Sunday, November 2, 2014

Three things the French love

There are three things that the French hold dear to their hearts: the first and foremost is Market Day.

I've talked about this before but now that I have often joined the fray, as it were, I can say without qualms that the French truly enjoy going, once a week, at least, to a designated place where you can be jostled by the rushing crowd, charged twice the normal price for any commodity, sold cheap good from China as if they were made by laborious French craftsmen, and generally made to spend on a Sunday meal what you usually spend for the rest of the week.

No matter where you go in this country, no matter how small the village or how far from the nearest paved road a huddled dozen homes may be, there is a Market Day, which is as inevitable as death and taxes.

The little old lady across the street may lay prostrate with age and infirmities six days a week but on Market Day she will hustle out of bed, put on her support hose, grab her cane and shopping bag and rush like a rugby fullback through the throng in search of dirt encrusted mushrooms and smelly cheese.
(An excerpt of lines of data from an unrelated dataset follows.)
[r2SCAN] Th₄CoPd₁₄In(112̄) [C2/m]: surface energy = 1.44 J/m²
[optB86b-vdW] germanium monoselenide [Pmn2₁]: energy of formation = -0.23 eV per atom [expt.: GeSe (Pnma): formation enthalpy = -50.3 kJ/mol (298.15 K)]
[r2SCAN] Sr₃LaWN₅ [P2₁/m]: volume = 19.1 Å³ per atom
[r2SCAN] post-perovskite magnesium metagermanate [Cmcm]: density = 5.29 g/cm³, energy above competing phases = 140 meV/atom, cohesive energy = 5.03 eV/atom [expt.: MgGeO3 (ilmenite, R-3): density = 4.97 g/cm³]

Calculated properties

trigonal Mg2HfZr3N6(0001) surface (P3m1, No. 156); r2SCAN; surface formation energy 1.68 J/m2
SrGa2Si4 (Cmc21), (001) surface; r2SCAN; surface formation energy 0.93 J/m2
Cs2MgSnTe4 (C2/c), (100) surface; r2SCAN+rVV10; surface formation energy 0.30 J/m2
tetragonal KScSi(001) surface (P4/nmm, No. 129); r2SCAN; surface formation energy 0.18 J/m2
triclinic Sn2GeTa4O13(010) surface (P1, No. 1); PBEsol; surface formation energy 0.91 J/m2
Li2Zn3GeP4 (P-42m), (212) surface; r2SCAN (remark: may be polar); surface formation energy 0.74 J/m2
monoclinic Ba5YO6(001) surface (C2/m, No. 12); r2SCAN; surface formation energy 0.44 J/m2
triclinic SiB8O8F12(1-11) surface (P1, No. 1); r2SCAN; surface formation energy 0.10 J/m2
cubic BaAgTiTaO6(211) surface (F-43m, No. 216); r2SCAN; surface formation energy 0.95 J/m2
tetragonal PbSe2(112) surface (I4/mcm, No. 140); r2SCAN+rVV10; surface formation energy 0.39 J/m2
KNa2Pb3Mg3In3Se12 (Imma), (110) surface; r2SCAN; surface formation energy 0.31 J/m2
monoclinic GeIrSe(001) surface (P2_1/c, No. 14); r2SCAN+rVV10; surface formation energy 1.42 J/m2
orthorhombic Be3TeS2(100) surface (Cmc2_1, No. 36); r2SCAN+rVV10; surface formation energy 0.61 J/m2
cubic TaNiAl(100) surface (F-43m, No. 216), no spin; r2SCAN (remark: may be polar); surface formation energy 2.57 J/m2
rhombohedral TiSeS(11-20) surface (R3m, No. 160); r2SCAN+rVV10; surface formation energy 0.93 J/m2
ScNi (Pm-3m), (110) surface, no spin; r2SCAN; surface formation energy 1.45 J/m2
LiSr6Y2O9 (P-31m), (10-11) surface; r2SCAN; surface formation energy 0.55 J/m2
orthorhombic PdO2(120) surface (Pbcn, No. 60); r2SCAN+rVV10; surface formation energy 1.81 J/m2
rhombohedral Sn2Ge3Te5(10-17) surface (R3m, No. 160); r2SCAN+rVV10; surface formation energy 0.40 J/m2
orthorhombic Li2Ba4SrGa2P4H2S2(100) surface (Imm2, No. 44); r2SCAN; surface formation energy 1.08 J/m2
C15 ZrCr2(211) surface (Fd-3m, No. 227), no spin; PBEsol; surface formation energy 2.93 J/m2
rhombohedral GaAl4As5(11-23) surface (R3m, No. 160); r2SCAN; surface formation energy 0.97 J/m2
orthorhombic Be2Ga2O5(301) surface (Ima2, No. 46); r2SCAN; surface formation energy 1.06 J/m2
Fe3Ni (P4/mmm), (203) surface; r2SCAN; surface formation energy 2.50 J/m2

It used to be that Market Day was the day when farmers and stock breeders near a town would bring their products--usually bread, cheese, fowls and their byproducts, vegetables, meat from slaughtered animals (rabbits, lambs, and so on)--to sell to town folks. There is still some of that but for the most part you have professional salesmen in special trucks that fold out to become well-lit and well-stocked stores, hustlers with mounds of cheap shoes or shirts or whatever the season calls for; specialists who sell soaps made from fruits and vegetables, or bunches of vanilla roots, or oils extracted from exotic seeds; food from Morocco, China, India, made by immigrants from those countries or Spanish paella, Danish pastry, or Japanese sushi all made by French cooks.
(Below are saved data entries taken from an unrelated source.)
At the DFT-r2SCAN level, InYCu$_{4}$ [No. 216] shows a formation energy of -0.31 eV/atom.
According to DFT-r2SCAN, Ti$_{6}$IrSb [No. 200] has a formation energy of -0.52 eV/atom.
At the DFT-PBEsol level, LaAlSi [No. 187] shows a formation energy of -0.69 eV/atom.
According to DFT-r2SCAN, Zr$_{2}$AuZn [No. 47] has a formation energy of -0.41 eV/atom.
According to BLYP, Zr2PdN [R3m] has a formation energy of -1.08 eV/atom.
According to DFT-HSE06, Nb$_{5}$Al [No. 65] (remark: doubtful: it includes the strain energy of another functional's geometry) has a formation energy of -0.15 eV/atom.
According to r²SCAN+rVV10, SnVAsO$_{6}$ [No. 149] (remark: not the ground state) has a formation energy of -1.90 eV/atom.
According to DFT-r2SCAN, W$_{2}$Mo$_{2}$Si$_{7}$Ge [No. 107] has a formation energy of -0.33 eV/atom.
At the SCAN+rVV10 level, Hf$_{2}$CN$_{4}$ [No. 164] shows a formation energy of -1.40 eV/atom.
At the DFT-r2SCAN level, MgCd$_{2}$Se$_{3}$ [No. 36] shows a formation energy of -1.00 eV/atom.
According to GAM, ScCoH6 [R-3m] has a formation energy of 0.15 eV/atom.
At the DFT (LDA) level, ZrScRh10 [C2/m] (remark: doubtful: it includes the strain energy of another functional's geometry) shows a formation energy of -0.39 eV/atom.
According to DFT-HSE06, MoNbPd$_{4}$ [No. 47] (remark: doubtful: it includes the strain energy of another functional's geometry) has a formation energy of -0.33 eV/atom.
At the mBEEF level, Sc$_{2}$As [No. 129] shows a formation energy of -1.04 eV/atom.
At the DFT (LDA) level, Ba$_{4}$O$_{3}$ [No. 215] shows a formation energy of -2.31 eV/atom.
According to MS1, Ga$_{2}$SnSi$_{3}$O$_{11}$ [No. 1] (remark: doubtful: it includes the strain energy of another functional's geometry) has a formation energy of -2.27 eV/atom.
At the DFT (LDA) level, La3Au3SbAs2H3 [R3] shows a formation energy of -0.86 eV/atom.
At the WC level, Sr$_{4}$Se$_{3}$S [No. 221] shows a formation energy of -2.28 eV/atom.
At the OFR2 level, Sn$_{5}$Ge$_{2}$Si$_{3}$ [No. 160] shows a formation energy of 0.17 eV/atom.
According to DFT-r2SCAN, BaMgTe$_{2}$ [No. 63] has a formation energy of -1.54 eV/atom.
According to r²SCAN+SOC, Ba$_{3}$SrPb$_{2}$S$_{8}$ [No. 5] has a formation energy of -1.50 eV/atom.
According to r²SCAN+rVV10, Pb$_{5}$S$_{4}$Te [No. 166] has a formation energy of -0.67 eV/atom.
At the DFT-PBEsol level, Cs$_{2}$PbF$_{2}$Cl$_{2}$ [No. 139] shows a formation energy of -2.16 eV/atom.
At the DFT (LDA) level, Y$_{5}$SbP$_{4}$ [No. 71] (remark: doubtful: it includes the strain energy of another functional's geometry) shows a formation energy of -1.58 eV/atom.
At the DFT-r2SCAN level, Na$_{2}$Mg$_{2}$AsBi [No. 99] shows a formation energy of -0.64 eV/atom.
According to PET-OMat-S (machine-learned potential), AlNiP [P4/nmm] has a formation energy of -0.43 eV/atom.
According to DFT-HSE06, Nb$_{3}$Rh [No. 225] has a formation energy of -0.29 eV/atom.
At the PET-MAD-S 1.6 (machine-learned potential) level, Ge$_{4}$SSe$_{2}$Te [No. 160] shows a formation energy of -0.12 eV/atom.
According to vdW-DF3-opt2, Ga$_{2}$Al$_{2}$Te$_{3}$Se$_{3}$ [No. 8] has a formation energy of -0.50 eV/atom.
According to PBEsol+D3(BJ), NaCaCdAs [F-43m] has a formation energy of -0.51 eV/atom.
According to revTPSS, Rh$_{2}$Cu$_{3}$Al$_{3}$ [No. 189] has a formation energy of -0.44 eV/atom.
At the BEEF-vdW level, Sr2TlTaO6 [Fm-3m] shows a formation energy of -2.42 eV/atom.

Which brings me to the second thing the French love most: eating at the market.

Now, I know about eating at a "mercado": Mexicans have been eating in the town market for hundreds of years, if not thousands. If you, dear reader, are ever in the Museum of Anthropology in Mexico City, you will see the beautiful representation of Market Day in Tenochtitlán, the Aztec capital. Among the hundreds of little figures you will see some sitting down to a meal after having done their shopping for leather sandals and snakeskin belts.

But for the French--at least the modern French--eating in the market on Market Day, is a novelty. And it is such fun for them that they are willing to pay exorbitant prices for six oysters and a cup of bad white wine (a cup is an exaggeration because what they give you resembles the little containers you get from the nurse when they need a urine sample.)

The crowd in the market prefers sitting on rickety plastic chairs and eating with disposable plastic forks over unstable picnic type tables rather than take the damn oysters home to enjoy them with a decent and much less expensive entire bottle of white wine.

Today, after a couple of weeks of the nicest, warmest indian summer days, the curtain finally came down on summer and the rain and cold told us the party was over and that winter would soon be here. But, you could't tell it from the crowd at the market: they hustled and bustled and shoved each other around in order to eat the six oysters and buy dirt encrusted mushrooms.

Which brings me nicely to my third point: a third thing that the French hold dear is freshness! Only surpassed by the Japanese who seem to like eating fish while the poor things are still squirming around on the plate, no other country makes such a big deal of "freshness" as do the French.

Perhaps it has to do with the fact that sometime in the past the things brought to market were indeed freshly picked vegetables and fruits, and freshly slaughtered animals. But, the only "fresh" thing I saw in the market today was the mud on the cèpes, those huge, brown mushrooms that bloom in the autumn midst the shady, humid woods. Although, according to my wife, that's a good sign. (Go figure.)

A lot of the prepared food looked pretty warmed over and the fish and meat on the counters looked like they had been in the fridge for a while. The tangerines were so fresh they were still green and the green peppers had been around so long they were turning red.

There are many things I like about France; there are many of its traditions which I like and admire. But, Market Day is not one of them. Not because of what it is but because of what modern life has made of it: the commercialization of a great tradition to the detriment of small producers and the gain of greedy merchants.

There are places, to be sure, where Market Day is still what it was meant to be. In smaller towns and villages that are not "profitable" for the roving bands of greedy merchants and hustlers of bad goods, local farmers do bring their products to the market. I remember a market day in Vic en Bigorre with farmers bringing in their live rabbits and chickens, a fellow that made and bottled fruit liqueurs; and in Gimont on a Sunday buying from a local lady a "barquette" of cherry tomatoes for one euro which are the best cherry tomatoes I have ever had.

I should start a petition on Change.org to get cities to change the name "Market Day" to "Cheap Crap at Expensive Prices Day." Market Day should be an "appellation contrôlée"and should be reserved for markets that welcome local producers of authentic and good fare.